Device outages can happen at any time, impacting the availability of certain devices or configurations for testing. These outages are a common challenge for online services like Firebase Test Lab, as they rely heavily on a number of devices and infrastructure components.

It is essential for users like us, to be aware of the potential for outages, recognize outages, and to have a plan in place for handling them, such as this playbook. By understanding the nature of live services, and planning for potential disruptions, developers and sheriffs can manage their testing processes and minimize the impact of outages on their overall development cycle.

Our Flank configurations for the Android projects are configured for re-running a test if it fails. As well, in the event of an inconclusive result returned, our UI test tasks will re-run.

Firebase Test Lab Outage - Investigation (Test Ops)

When investigating sudden test failures to determine whether they are a result of an outage, Mobile Test Ops will take the following steps

  1. Verify the outage

First, verify that there is a Firebase Test Lab outage by checking the Firebase status dashboard.

  1. Example test results

Look for patterns in the test failures, such as multiple tests failing simultaneously or tests failing with similar error messages. This may indicate that the failures are related to an infrastructure issue rather than individual test cases or recent code regression. We will also see if there’s issues with the device pending to look for traffic issues.

  1. Retry the tests

The test task configuration is set to retry automatically on Inconclusive Result (infrastructure problem). Run the tests again to see if the failures are consistent and reproducible. If the failure persists, it may be an indication of an outage or infrastructure issue. Check the Firebase status dashboard.

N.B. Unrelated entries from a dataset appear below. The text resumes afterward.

Calculated properties

Calculations on MoS2 in R-3m, rhombohedral with GGA-PBE (remark: doubtful: it includes the strain energy of another functional's geometry) yield a relative energy vs. the R3m polymorph of 276.7 meV/atom.
Calculations on Sr2MgWO6 in I4/m, tetragonal (+2% biaxial strain in the (001) plane, other dimensions held) with PET-OMat-S (machine-learned potential) yield an E_strain of 8.634 meV/atom and an avg. in-plane stress (+ = tension) of 5.064 GPa.
With PET-OMat-S (machine-learned potential), we obtain for CaCuGaP2 in I-4m2 an enthalpy of formation of -0.50 eV/atom.
Calculations on a free-standing 2D crystal of HfSe2 (+4% biaxial strain in its plane) with GGA-PBEsol yield an ionisation energy of 5.83 eV.
Calculations on zinc-blende ZnS in F-43m (-1.2% biaxial strain in the (001) plane) with DFT-LDA yield a lowest zone-center optical phonon frequency (negative if imaginary) of 299.0 cm⁻¹.
With HSE, we obtain for ScGe2SbSe5 in P3m1, trigonal a theoretical E_g of 0.95 eV.
With r²SCAN, we obtain for Sr2SO in P4/mmm, tetragonal a crystal density of 4.017 g/cm^3, an average nearest-neighbor distance ⟨d_NN⟩ of 2.846 angstrom, an a-axis lattice constant of 4.025 angstrom, a unit-cell parameter c of 5.697 angstrom and a mean bond length between the Sr site and its 6 nearest neighbours of 2.847 angstrom.
With GGA-PBEsol, we obtain for CdCoO2 in R-3m, rhombohedral (+1.2% biaxial strain in the (0001) plane) an average volume per atom of 11.0 Å³ per atom.
With GGA-PBE, we obtain for ScInGa2O6 in R3, rhombohedral a K_0 of 176 GPa.
Calculations on Ta8Nb2B5 in C2/m, monoclinic with GGA-PBE yield a mean density of states in a window of roughly ±0.4 eV centred on E_F of 0.610 states/eV per atom.
Calculations on InAl2Bi3 in P3m1, trigonal with HSE yield a theoretical E_g of 0.00 eV.
Calculations on Mg10AlAs in Amm2, orthorhombic (-2.4% uniaxial strain along [010]) with GGA-PBEsol yield a mean density of states in a window of roughly ±0.4 eV centred on E_F of 0.403 states/eV per atom, an E_strain of 2.660 meV/atom and a uniaxial stress (tension positive) of -1.667 GPa.
In the lab, SiO2 (P3221) shows a volume of 12.56 Å³/atom (diffraction). Calculations on SiO2 in I4_1/amd, tetragonal with GGA-PBEsol yield an average volume per atom of 8.6 Å³ per atom.
With SevenNet-l3i5 (machine-learned potential), we obtain for BaCaZr2O6 in Amm2 a lowest zone-center optical phonon frequency (negative if imaginary) of -93.75 cm⁻¹.
With PET-OMat-S+D3(BJ) (machine-learned potential), we obtain for Sn5ZnO6 in Pmm2 (+2% uniaxial strain along [010]) an average volume per atom of 17.2 Å³ per atom.
In experiments on Ni (Fm-3m), the volume is 10.94 Å³/atom (293 K, diffraction). With TPSS, we obtain for Ni an average volume per atom of 10.5 Å³ per atom.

Computed values

With ωB97M-V/SMD//B3LYP-D4 with no outer waters, we obtain for the aqueous conversion of [Cu(C7H6N2)(OH)(H2O)4]⁺ (octahedral, doublet, ligand bound by 1 ring N, protonated at ring N) to [Cu(C7H6N2)(OH)(H2O)3]⁺ (square pyramidal, doublet, ligand bound by 1 ring N, protonated at ring N) (balanced by liquid water; ligand, in any protonation state: benzimidazole) (remark: not checked against measurements) a standard-state Gibbs free energy change (25 °C) of -3.0 kJ/mol.
Calculations on the aqueous conversion of [VO(H2O2)(O2)(H2O)3]⁺ (distorted pentagonal bipyramidal, singlet, ligand bound by 2 O and 1 OH, protonated at O and coordinated O) to [V(O2)2(H2O)3]⁺ (pentagonal bipyramidal, singlet, ligand bound by 4 O) (balanced by liquid water; ligand, in any protonation state: peroxide) with LC-ωPBE-D3(BJ)/SMD//B3LYP-D4 with no outer waters (remark: not checked against measurements) yield a standard-state Gibbs free energy change (25 °C) of 15.6 kJ/mol.
Calculations on the aqueous conversion of [Ru(C4H4O6)(H2O)3] (octahedral, singlet, ligand bound by 1 alcohol OH and 2 carboxyl O, protonated at alcohol O and coordinated alcohol O) to [Ru(C4H4O6)(H2O)5] (octahedral, singlet, ligand bound by 1 carboxyl O, protonated at alcohol O ×2) (balanced by liquid water; ligand, in any protonation state: L-tartrate) with ωB97M-V/SMD//B3LYP-D4 with no outer waters (remark: not checked against measurements) yield a standard-state Gibbs free energy change (25 °C) of 6.9 kJ/mol.
Calculations on the aqueous conversion of [Co(CH3S)(H2O)5]⁺ (octahedral, quartet, ligand bound by 1 thiol S) to [Co(CH3S)(H2O)4]⁺ (trigonal bipyramidal, quartet, ligand bound by 1 thiol S) (balanced by liquid water; ligand, in any protonation state: methanethiolate) with LC-ωPBE-D3(BJ)/SMD//B3LYP-D4 with no outer waters (remark: not checked against measurements) yield a standard-state Gibbs free energy change (25 °C) of -1.9 kJ/mol.
With ωB97M-V/SMD//B3LYP-D4 with no outer waters, we obtain for the aqueous conversion of [Zn(H3SiO4)(OH)(H2O)4] (octahedral, singlet, ligand bound by 1 O, protonated at O ×3) to [Zn(H3SiO4)(OH)(H2O)2] (tetrahedral, singlet, ligand bound by 1 O, protonated at O ×3) (balanced by liquid water; ligand, in any protonation state: silicate) (remark: not checked against measurements) a standard-state Gibbs free energy change (25 °C) of -10.1 kJ/mol.
Calculations on the aqueous conversion of [In(H3SiO4)(H2O)5]²⁺ (octahedral, singlet, ligand bound by 1 O, protonated at O ×3) to [In(H3SiO4)(H2O)6]²⁺ (pentagonal bipyramidal, singlet, ligand bound by 1 O, protonated at O ×3) (balanced by liquid water; ligand, in any protonation state: silicate) with ωB97M-V/SMD//B3LYP-D4 with 12 explicit outer waters and a learned potential's vibrations (remark: not checked against measurements; unsure by about 10 kJ/mol) yield a standard-state Gibbs free energy change (25 °C) of 26.0 kJ/mol.
Calculations on the aqueous conversion of [Si(C3H2O4)2(OH)(H2O)]⁻ (octahedral, singlet, ligand bound by 4 carboxyl O) to [Si(C3H2O4)2(OH)]⁻ (trigonal bipyramidal, singlet, ligand bound by 4 carboxyl O) (balanced by liquid water; ligand, in any protonation state: malonate) with ωB97M-V/SMD//B3LYP-D4 with no outer waters (remark: not checked against measurements) yield a standard-state Gibbs free energy change (25 °C) of -8.2 kJ/mol.
Calculations on the aqueous conversion of [Fe(C2H3O2)2(H2O)4]⁺ (octahedral, sextet, ligand bound by 2 carboxyl O) to [Fe(C2H3O2)2(H2O)3]⁺ (pentagonal bipyramidal, sextet, ligand bound by 4 carboxyl O) (balanced by liquid water; ligand, in any protonation state: acetate) with PBE0-D3(BJ)/SMD//B3LYP-D4 with no outer waters (remark: not checked against measurements) yield a standard-state Gibbs free energy change (25 °C) of 7.0 kJ/mol.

  1. Monitor Communications

Mobile Test Ops will start a thread on relevant communication channels for updates and discussions related to potential outages or issues affecting Firebase Test Lab.

  1. Contact Firebase Community Slack

Mobile Test Ops will start a thread on Firebase Community Slack if the issue persists and we suspect an outage or infrastructure problem is happening. We will reach out to the Firebase Test Lab team for assistance over Slack.

  1. Disable test(s)

In situations where a test or a small number of tests are failing, it’s important to isolate the problematic test(s) and determine whether it’s necessary to disable it temporarily if we believe it may be related to elevated failure rates on devices. If the test failure is likely due to external factors (e.g, service disruption on Test Lab), disabling the test is an appropriate course of action. This decision should be based on the severity of the issue, the impact on the overall test suite, and the estimated time required to resolve the problem.

Mobile Test Ops and Sheriffs should communicate the decision. We will inform team members about the decision to disable the test, the reason behind it, and any necessary actions to be taken (e.g, fixing the issue or waiting for an outage to be resolved). This ensures that everyone is aware of the situation and can plan their work accordingly.

Mobile Test Ops will keep track of the disabled test(s) and re-enable them once the issue has been resolved. This ensures that the test coverage remains comprehensive and that the disabled test does not get forgotten.

Both Mobile Test Ops and or sheriffs on duty can disable a test temporarily using the Ignore annotation in Android tests. Once a test is disabled, a bug should be filed appropriately in Bugzilla.

Firebase Test Lab Outage - Infrastructure

When a Firebase Test Lab outage occurs, follow the steps outlined below to handle the situation.

  1. Verify the outage

First, verify that there is a Firebase Test Lab outage by checking the Firebase status dashboard. If the dashboard confirms an outage, proceed to the next step.

  1. Notify the team

Inform Mobile Test Engineering and Mobile Android Team about the outage if not already communicated by sending a message in Slack. Make sure to include details about the outage if available.

  1. Monitor the situation

Keep an eye on the Firebase status dashboard for updates on the outage. Firebase will typically provide information about the cause of the outage and an estimated time for resolution. Additionally, Mobile Test Engineering will monitor the #test-lab channel on Firebase Slack for updates and discussions related to the outage.

  1. Update the team on the outage status

As the situation evolves, provide updates to teams on the status of the outage. This includes any progress updates from Firebase or if the outage has been resolved.